If we leave literary theory and look to our actual old law, it is wonderful how much the sovereign can do. A few years ago the Queen very wisely attempted to make life peers, and the House of Lords very unwisely, and contrary to its own best interests, refused to admit her claim: they said her power had decayed into non-existence; she once had it, they allowed, but it had ceased by long disuse. If any one will run over the pages of Comyns' "Digest," or any other such book, title "Prerogative," he will find the Queen has a hundred such powers, which waver between reality and desuetude, and which would cause a protracted and very interesting legal argument if she tried to exercise them. Some good lawyer ought to write a careful book to say which of these powers are really usable, and which are obsolete: there is no authentic explicit information as to what the Queen can do, any more than of what she does.

In the bare superficial theory of free institutions this is undoubtedly a defect: every power in a popular government ought to be known. The whole notion of such a government is that the political people -the governing people-rules as it thinks fit. All the acts of every administration are to be canvassed by it; it is to watch if such acts seem good, and in

some manner or other to interpose if they seem not good but it cannot judge if it is to be kept in ignorance; it cannot interpose if it does not know. A secret prerogative is an anomaly - perhaps the greatest of anomalies. That secrecy is, however, essential to the utility of English royalty as it now is. Above all things our royalty is to be reverenced, and if you begin to poke about it you cannot reverence it. When there is a select committee on the Queen, the charm of royalty will be gone: its mystery is its life.
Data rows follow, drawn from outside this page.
formula & method & remark & thermochemical threshold at 0 K [eV] \\
\hline
gas-phase dissociative ionization e⁻ + SnH(NMe2)2 → SnH(NMe2) + NMe2⁺ + 2 e⁻ & PBE0-D3(BJ)//ωB97X-D3(BJ) & not checked against measurements; a ground state's spin is unsure; the ion is taken intact, though it has a lower isomer & 9.67 \\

{"formula": "Li2TaNbO6", "sg": "R3", "case": "at 4.5 GPa", "xc": "DFT (PBEsol)", "theoretical E_gap [eV]": 3.57}
{"formula": "tetragonal Sr2MnFeO6", "sg": "P4/mmm, #123", "case": "(001) biaxial strain, ε = +0.75%", "xc": "DFT (PBEsol)", "V/N [Å³/atom]": 11.0}
{"formula": "orthorhombic HgMn2O4", "sg": "Fddd, #70", "xc": "PBE+U", "max. atomic spin moment ms [μB]": 3.880}
{"formula": "rocksalt zirconium(IV) carbide", "experiment": "formation enthalpy = -201.1 kJ/mol (298 K)", "xc": "PET-OMat-S (machine-learned potential)", "heat of formation [eV per atom]": -0.92}
{"formula": "tetragonal Li2Fe2PAs", "sg": "P4mm, #99", "case": "FM state", "xc": "DFT (PBE)", "net spin moment [μ_B/atom]": 0.06}
{"formula": "cubic gallium monoarsenide", "case": "biaxially strained by -2.4% in the (001) plane, cell otherwise fixed", "experiment": "unstrained GaAs (sphalerite, F-43m): band gap = 1.43 eV (at Γ)", "xc": "GW (G0W0 from PBE)", "theoretical Eg^dir [eV]": 0.963}
{"formula": "cubic Ba2YBiO6", "sg": "Fm-3m, #225", "case": "keeping the Ba2YNbO6 lattice", "xc": "HSE06@PBE", "theoretical E_gap [eV]": 4.51}
{"formula": "trigonal MoRu2Ir2Al4", "sg": "P3m1, #156", "case": "+3% uniaxial strain parallel to [0001]", "xc": "r2SCAN meta-GGA", "cell parameter a [Å]": 4.038, "unit-cell edge length c [Å]": 10.79, "ρ [g/cm3]": 8.614, "average distance from each atom to its closest neighbor [Å]": 2.492, "shortest bond length from Mo to its first coordination sphere [Å]": 2.489, "d_max from Mo to its first coordination shell [Å]": 2.702}
{"formula": "T1-phase sodium metaniobate", "case": "(001) biaxial strain, ε = -1.5%", "xc": "DFT (PBEsol)", "remark": "doubtful", "mh* (harmonic average over directions) [m_0]": 1.739}
{"formula": "GaNbC2", "sg": "P63mc", "case": "+3% biaxial strain in the (11-20) plane, other dimensions held", "xc": "WC", "remark": "doubtful: the gap is so narrow that the bands may be inverted", "mh* (harmonic average over directions) [m_0]": 0.719}
{"formula": "NaVO2", "sg": "C2/m", "case": "+1% biaxial strain in the (001) plane", "xc": "vdW-DF", "net spin moment [μ_B/atom]": 0.00}
{"formula": "Ti3NbSi2Ge2", "sg": "Pmmm", "case": "at 4 GPa", "xc": "r2SCAN meta-GGA", "V/N [Å³/atom]": 15.1}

Simulation summary

Crystal	Symmetry	System	experiment	Theory	Atomic volume [Å3/atom]
BeCu2SiSe4	I-42m	-	-	PET-OMAD-S (machine-learned potential)	19
bismuth oxyselenide	I4/mmm, tetragonal	[001] axis strained uniaxially by +0.5%	unstrained Bi2O2Se (I4/mmm): volume = 18.49 Å³/atom (diffraction)	PET-MAD-S 1.6 (machine-learned potential)	19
DFT results

LuGaAl₂O₆ (space group R3m)
functional: DFT (LDA)
ΔHf: -3.13 eV/atom

ZrGaZn₂ (space group I4/mmm)
functional: DFT (r2SCAN)
ΔHf: -0.24 eV/atom

Zr2S2SeTe (space group P3m1)
functional: optB88-vdW
ΔHf: -1.51 eV/atom

ordered Ba₀.₅Sr₀.₅PdZn (space group P3̄m1)
functional: hybrid DFT (HSE06)
ΔHf: -0.61 eV/atom

Ir₂CuZn₄ (space group Cmmm)
functional: BLYP
remark: doubtful: it includes the strain energy of another functional's geometry
ΔHf: -0.22 eV/atom

Sn₂BO₃Br (space group P321)
functional: mBEEF
ΔHf: -1.73 eV/atom

MgCdHgZnSe4 (space group Pm)
functional: hybrid DFT (HSE06)
ΔHf: -0.83 eV/atom

Cs₃Ag₃P₂ (space group R3̄m)
functional: PBEsol+D3
ΔHf: -0.37 eV/atom

SiSe2F5 (space group C2/m)
functional: GAM
remark: doubtful: it includes the strain energy of another functional's geometry
ΔHf: -2.17 eV/atom

Mo₂NiRh (space group Cmmm)
functional: DFT (LDA)
ΔHf: -0.09 eV/atom

La₂Y₂O₄TeSe (space group Amm2)
functional: DFT (PBEsol)
ΔHf: -3.07 eV/atom

C₂CuN₂S₂ (space group P2₁/c)
functional: HSE06+D3(BJ)
ΔHf: 0.27 eV/atom

AuCu₄In (space group P3m1)
functional: DFT (r2SCAN)
ΔHf: 0.18 eV/atom

HfSnSe2Te2 (space group Pm)
functional: HSE06+D3(BJ)
ΔHf: -0.72 eV/atom

Li₂BaS₂ (space group P3̄m1)
functional: DFT (r2SCAN)
ΔHf: -1.85 eV/atom

SrZnCdF6 (space group P312)
functional: SevenNet-0 (machine-learned potential)
ΔHf: -2.78 eV/atom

When C on O's site in alpha-Al2O3 (R-3c) (charge +2, C1 symmetry, local vibrational mode: the only one) is calculated with r2SCAN (remark: its lab check passed, but had no case like this; may lie within the host's longitudinal optical band), the Δω_harm (¹²C→¹³C at defect C) is -21.5 cm^-1.
We ran ωB97M-V//r2SCAN+rVV10 on the reaction Si3H8(g) → SiH(SiH3)2* + H* (dissociative adsorption) at the two atoms of one dimer (bare Ge and bare Ge) on H/Si(001)-(2×1), H-covered everywhere but the reaction site (2.36 nm² cell) (remark: not checked against measurements) and found that its reactant adsorption energy (negative if bound) is -0.66 eV and its reaction energy ΔE, separated reactants → product is -2.30 eV.
We ran r2SCAN on r2SCAN+rVV10 geometries on a surface Al atom (bonded to 6 Ni and 4 Al, and to Br of the adsorbate; level with the adsorbate-free surface's top heavy atom) beside reacted HBr (split into Br (on Al and Ni) and H (on Ni)) on clean (110) surface of NiAl (coverage 1.08 per nm²) (remark: other products may be lower) and found that its Q_Bader of Al (ground state) is 1.67 e and its Bader charge on Al in the core-hole state, including the charge of the hole is 0.17 e.
When a carbon atom occupying a molybdenum lattice site (C(Mo)) in 2H-MoS₂ (with the pure elements as reservoirs) is calculated with rev-vdW-DF2 with HSE06 band edges (remark: not checked against measurements), the defect formation energy at mid-gap is 7.34 eV and the ground-state defect charge for EF − EV = Eg/2 is -1 e.
We ran rev-vdW-DF2 on the reaction CCHCHCH(C)O* → CHCHC* + CCHO* on Ir(211) (remark: this method missed its lab check) and found that its reaction barrier measured from the adsorbed reactant is 0.69 eV.
We ran r2SCAN+rVV10//rev-vdW-DF2 on the elementary step AlH₂Cl* + * → AlHCl* + H* on Mo(110) (remark: the same calculation in rev-vdW-DF2 missed its lab check) and found that its reaction barrier measured from the adsorbed reactant is 0.02 eV and its transition-state energy relative to the gas-phase reactant is -3.43 eV.
When the gas-phase DEA reaction C₂H₃Cl + e⁻ → CH₂CCl⁻ + H (parent molecule: chloroethylene) is calculated with CCSD(T)//ωB97X-D3(BJ) (remark: not checked against measurements), the 0 K thermochemical threshold energy is 2.89 eV.
When Zn-Zr co-doped wurtzite AlN with 16.7% Zn and 16.7% Zr on the cation sites (stress-free, one quasi-random Al32Zn8Zr8N48 cell) is calculated with HSE06 (remark: this method missed its lab check), the calculated band gap Eg (counting any defect levels) is 3.08 eV.
We ran PBE0-D3(BJ)//ωB97X-D3(BJ) on the gas-phase dissociative ionization e⁻ + 4-ClC6H4NH2 → C6H5ClN (SMILES [NH]c1ccc(Cl)cc1) + H⁺ + 2 e⁻ (parent molecule: 4-chloroaniline) and found that its 0 K thermochemical threshold energy is 17.39 eV.
We ran optB88-vdW//rev-vdW-DF2 on the reaction Al(CH2CHCH2)(N(CH3)2)2* → Al(CH2CHCH2)(N(CH3)2)* + N(CH3)2* on Al/Co-terminated CoAl(110) (remark: the same calculation in rev-vdW-DF2 missed its lab check; the program warned about an electronic state) and found that its reaction barrier measured from the adsorbed reactant is 0.67 eV.
When the gas-phase dissociation Co(PF3)3⁻ → Co(PF3)2 + PF3⁻ is calculated with ωB97M-V//ωB97X-D3(BJ) (remark: not checked against measurements; the double hybrid and the other functionals disagree), the dissociation energy D_0 is 3.97 eV.
We ran HSE06 on NiAs-type SnCu (r2SCAN structure) and found that its ballistic conductance per unit area across the (0001) plane is 0.814 ×10¹⁵ S/m², its ballistic conductance per unit area across the (10-10) plane is 0.853 ×10¹⁵ S/m², its ballistic conductance per unit area across the (11-20) plane is 0.855 ×10¹⁵ S/m² and its ballistic conductance per unit area across the (10-11) plane is 0.826 ×10¹⁵ S/m².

DFT results

We ran r2SCAN+rVV10 on F-43m CdSe (110) on top of Ia-3 Y2O3 (110) and found that its work of interfacial separation is 0.648 J/m^2, its minimum interfacial distance is 2.21 Å and its dipole-induced potential shift at the interface is 1.45 eV. When Fm-3m Li2Te (111) on top of R-3m B6O (0001) is calculated with r2SCAN+rVV10, the work of interfacial separation is 0.749 J/m^2, the minimum interfacial distance is 2.14 Å and the dipole-induced potential shift at the interface is -2.17 eV.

Computed values

| Formula | Space group | System | Method | Remark | Result |
|---|---|---|---|---|---|
| trigonal NbMoS3Se | P3m1 | - | GFN1-xTB (tight binding) | doubtful: it relaxed to a cell whose proportions differ from the given one's by over 8% | density of states within about 0.4 eV of the Fermi level 0.505 states/eV per atom |
| hexagonal hafnium aluminum nitride (Hf4AlN3) | P6_3/mmc | - | LDA | - | density of states within about 0.4 eV of the Fermi level 0.228 states/eV per atom |
| monoclinic Re3MoS5Se3 | Pm | - | LDA | - | density of states within about 0.4 eV of the Fermi level 0.370 states/eV per atom |
| orthorhombic titanium iridium nickel silicide (Ti2IrNiSi2) | Pmn2_1 | +3% (100) biaxial strain | PBEsol | - | density of states within about 0.4 eV of the Fermi level 0.665 states/eV per atom; energy relative to the unstrained cell 20.63 meV/atom; mean in-plane stress, positive in tension 7.627 GPa |
| monoclinic Ti2TaVGe2Si6 | C2 | -3% strain along the [010] axis, no transverse cell relaxation | PBEsol | - | density of states within about 0.4 eV of the Fermi level 0.315 states/eV per atom; energy relative to the unstrained cell 14.08 meV/atom; uniaxial stress, positive in tension -11.10 GPa |
| hexagonal MgCo6Ge3Si3 | P-6m2 | at 6 GPa | optB88-vdW | - | density of states within about 0.4 eV of the Fermi level 0.491 states/eV per atom |
| tetragonal Te2MoO9 | P4/mmm | same cell size and shape as W2MoO9 | PBE | - | density of states within about 0.4 eV of the Fermi level 0.192 states/eV per atom |
| monoclinic Pt4Ni4Ge3Si5 | Pm | +2.4% uniaxial strain parallel to [010] | PBEsol | - | density of states within about 0.4 eV of the Fermi level 0.283 states/eV per atom; energy relative to the unstrained cell 2.799 meV/atom; uniaxial stress, positive in tension 2.665 GPa |
| ScB2As3 | P-3m1 | at 4.5 GPa | r2SCAN | - | density of states within about 0.4 eV of the Fermi level 0.474 states/eV per atom |
| orthorhombic Sr-Ir-Cd compound SrIrCd4 | Pmma | +3% (001) biaxial strain | r2SCAN | - | density of states within about 0.4 eV of the Fermi level 0.416 states/eV per atom |
| LiPbTiH6 | P42/mmc | - | vdW-DF-cx | - | density of states within about 0.4 eV of the Fermi level 0.297 states/eV per atom |
| hexagonal hafnium cobalt germanide (HfCo6Ge6) | P6/mmm | +2.4% (0001) biaxial strain | r2SCAN | - | density of states within about 0.4 eV of the Fermi level 0.586 states/eV per atom |
| Fe2CoNi3B6 | Amm2 | -2.25% biaxial strain in the (010) plane, other dimensions held | revTPSS | - | density of states within about 0.4 eV of the Fermi level 0.419 states/eV per atom; spin polarisation near the Fermi level -7.96 %; largest spin moment on one atom 1.131 μB |
| monoclinic hafnium titanium carbide (Hf2TiC3) | P2/m | -1.2% (001) biaxial strain | PBEsol | - | density of states within about 0.4 eV of the Fermi level 0.149 states/eV per atom; mean in-plane stress, positive in tension -6.753 GPa |
| Mn2HgS3 | P3m1 | - | PBEsol | - | density of states within about 0.4 eV of the Fermi level 0.282 states/eV per atom; spin polarisation near the Fermi level -16.85 %; largest spin moment on one atom 4.190 μB |
| orthorhombic Zr-Mn-Sn compound ZrMnSn2 | Pmm2 | spins antiparallel between neighbouring (001) planes | PBE | - | density of states within about 0.4 eV of the Fermi level 0.774 states/eV per atom; largest spin moment on one atom 4.008 μB; energy relative to the ferromagnetic start 54.79 meV per Mn atom |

We must not let in daylight upon magic: we must not bring the Queen into the combat of politics, or she will cease to be reverenced by all combatants; she will become one combatant among many. The existence of this secret power is according to abstract theory a defect in our constitutional polity; but it is a defect incident to a civilization such as ours, where august and therefore unknown powers are needed, as well as known and serviceable powers.

If we attempt to estimate the working of this inner power by the evidence of those, whether dead or living, who have been brought in contact with it, we shall find a singular difference. Both the courtiers of George III. and the courtiers of Queen Victoria are agreed as to the magnitude of the royal influence; it is with both an accepted secret doctrine that the Crown does more than it seems; but there is a wide discrepancy in opinion as to the quality of that action. Mr. Fox did not scruple to describe the hidden influence of George III. as the undetected agency of "an infernal spirit"; the action of the Crown at that period was the dread and terror of Liberal politicians: but now the best Liberal politicians say, "We shall never know, but when history is written our children may know, what we owe to the Queen and Prince Albert." The mystery of the Constitution, which used to be hated by our calmest, most thoughtful, and [most] instructed statesmen, is now loved and reverenced by them.